The Changing Nature of Information
What is information? Where do we get it? Whom do we trust as a source? How is it communicated?
These are very basic, fundamental questions to which the answers provide a moving target for communicators. I can remember trying to find news on Operation Desert Storm, and that I could count on my fingers the number of media outlets from which to obtain such information. Compare that to today – In just 20 years, the nature of information has made a complete evolution from being a scarce commodity to an abundant, competitive consumer product.
The number and types of information sources available today are both unprecedented and exciting. PR flaks used to sit around the metaphorical pickle barrel with newsmen and women and decided what the public would know the following day.

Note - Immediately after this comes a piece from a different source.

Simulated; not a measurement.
{"formula": "Ag2ZnIn2S5", "space_group": "Cm", "property": "point defect", "of": {"defect": "Sr on Ag's site", "site": ["Ag", "2a", 0, 0, 0]}, "method": {"name": "r²SCAN supercell at one k-point, searched from several starting structures in PBEsol, corrected for its size, and set against HSE06's band edges", "program": "VASP 6.6.1, with our DFT code for the band edges and the permittivity, and pydefect 0.10.1 for the correction", "known_error": "Twenty donors' levels were 0.15 eV from measured ones on average, but the seven deeper than 0.1 eV were 0.4 off and the worst 1.4; formation energies were 0.5 eV off for Schottky and Frenkel pairs, nearly all in halides, and a like calculation of neutral oxygen vacancies was 0.8 eV off."}, "notes": ["Charges from +1 to −1 were calculated, in a supercell of 50 atoms whose images lie 9.9 Å apart. There, at one mean-value k-point, away from Γ, VASP relaxed eleven defect structures with PBEsol, and then, with r²SCAN, the best at each charge that the defect held. A relaxation stops, often at its first step in the second functional, once it is predicted to gain under 4 meV more in the first or 8 meV in the second, and that gain is counted. One that runs out of steps may have up to 50 meV left. The size correction (after Kumagai and Oba) uses a static permittivity of 9.2 to 10.2 by axis. Of two sites it is on the one that is lowest at a charge of +1, by 0.21 eV in PBEsol. Its other charges were started only there, and on another site its levels may differ.", "Only the nearest neighbours are listed, so longer bonds may be left out.", "The remaining notes are on the crystal's structure and ground state.", "r²SCAN puts Cu's and Ag's filled d levels too high, so such a compound's gap is typically 0.6 to 1.1 eV too narrow, and can close."], "caution": "Some of these results are doubtful; see the notes after them.", "values": {"stable_charges": null, "transition_levels": null, "formation_energy_with_fermi_level_at_valence_band_top_eV": null, "formation_energy_with_fermi_level_in_mid_gap_eV": null}, "structure": {"cell": {"a": 20.972, "b": 3.984, "c": 5.849, "beta": 106.12}, "sites": [["Ag", "2a", 0, 0, 0], ["Ag", "2a", 0.2118, 0, 0.206], ["Zn", "2a", 0.4117, 0, 0.4127], ["In", "2a", 0.6032, 0, 0.6118], ["In", "2a", 0.8092, 0, 0.8003], ["S", "2a", 0.1066, 0, 0.8678], ["S", "2a", 0.3167, 0, 0.067], ["S", "2a", 0.5033, 0, 0.2746], ["S", "2a", 0.7061, 0, 0.4747], ["S", "2a", 0.903, 0, 0.6209]], "relaxed_in": "r²SCAN", "starting_structure": "a calculated one, made by putting other elements into a structure from the Materials Project or the Crystallography Open Database and relaxing it with the learned potential PET-OMat"}, "ground_state": {"method": "r²SCAN", "program": "our DFT code", "energy_above_hull_meV_per_atom": 21, "magnetic_order": "none"}, "notes_on_the_results": {"notes": ["The band edges are HSE06's, by our DFT code, 1.2 eV apart. Aligned by the mean electrostatic potential, HSE06's valence-band top lies 0.47 eV below r²SCAN's, and its conduction-band bottom 0.18 eV above r²SCAN's, whose gap is 0.60 eV with the supercell's settings. Unless it is said below, a deep level stays put while those edges move, so its depth changes by that edge's shift.", "The defect's levels aren't settled, since at a charge of −1 the whole cell rearranged. Started from the same rearrangement, the perfect supercell gains nothing that matters in PBEsol, so the rearrangement is the defect's own, and reaches too far for this cell.", "The study goes on without counting those runs of the defect, so none of the numbers below is settled. That leaves no calculated state at a charge of −1, though one there may be stable. It may lie far lower, so any formation energy below may be far too high, and any charge beyond those that were calculated is a guess. As the Fermi level rises through the gap, the defect's charge goes from +1 to 0. (+1/0) is shallow: no deeper state of its electron was found, and a hydrogen-like model with a calculated band mass of 0.16 free-electron masses binds it by roughly 0.023 eV.", "At a charge of +1, it has 4 S at 2.77 to 2.83 Å, where Ag had 4 S at 2.55 Å.", "Formation energy, not settled: 0.97 eV with the Fermi level in mid-gap (0.34 eV at the valence-band top and 1.56 eV at the conduction-band bottom), under the conditions of growth that favour the defect most, with chemical potentials, counted from the elements at 0 K, of −4.44 eV for Sr and 0.00 eV for Ag, in equilibrium with elemental Ag, solid AgInS₂ from the Materials Project and solid SrIn₂S₄ from the Materials Project. These energies put the crystal 21 meV per atom above its competing phases of other formulas, which is within the functional's error, so it is taken as level with them, which narrows the chemical potentials' range or fixes them.", "At a charge of −1 at least one starting structure didn't settle, or rearranged the whole cell, and is left out. At a charge of −1 the extra electrons spread widely from each of the search's usual starting structures that settled in PBEsol, whose conduction band lies too low. So four distorted starting structures were relaxed again at a k-point where that band lies 0.42 eV higher. The lowest structure that kept those electrons localised is the best at that charge back at the usual k-point, but its distortion reaches too far for this cell. A DX centre isn't ruled out.", "These further numbers aren't settled. A state at a charge of −1 isn't counted, since the whole cell rearranged. If it is counted, then by r²SCAN's own states, at +1 and −1, the uncounted state at a charge of −1 misses being stable by 0.91 eV."]}, "run_times": {"this_property": ["Our DFT code, r²SCAN single point (10 atoms, 40 k-points): 11 s on 4 vCPUs (Intel Xeon Platinum 8259CL).", "Our DFT code, HSE06 single point (10 atoms, 100 k-points): 4.2 min on 16 vCPUs (AMD EPYC).", "Our DFT code, r²SCAN single point with band energies (10 atoms, 100 k-points, bands at 4 k-points): 17 s on 4 vCPUs (AMD EPYC).", "Our DFT code, r²SCAN DFPT Γ-point phonons, permittivity and Born charges with their ground state (10 atoms, 160 k-points, further k-points of its own for the field's response): 12 min on 4 vCPUs (Intel Xeon Platinum 8124M).", "pydefect, finite-size charge corrections, 16 runs: 2 to 4 s each on 4 vCPUs, summing to 44 s.", "Its runs, timed or not, include those on the perfect crystal, and any on an element, but not those behind its hull of competing phases."]}}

Today, news organizations are constantly scrambling in the 24-hour news cycle in order to compete with the blogosphere and user-driven social feeds. And instead of waiting for a radio or newspaper to cover a topic of interest, consumers simply Google the topic for instant information.
For communicators, the evolution of information has completely transformed the basic premise of our profession: how to communicate a strategic message to a target audience. The answer to that question used to be simple: cozy up to the news industry and spoon-feed your audience by getting a placement in one of the limited number of available information outlets. Today, it means realizing that consumers have control over what information they are exposed to, navigating the complex market for information, and creating an appeal that will entice your audience to consume your information.
In today’s dynamic information age, where the consumer is in control, are you changing the way you communicate with your audience?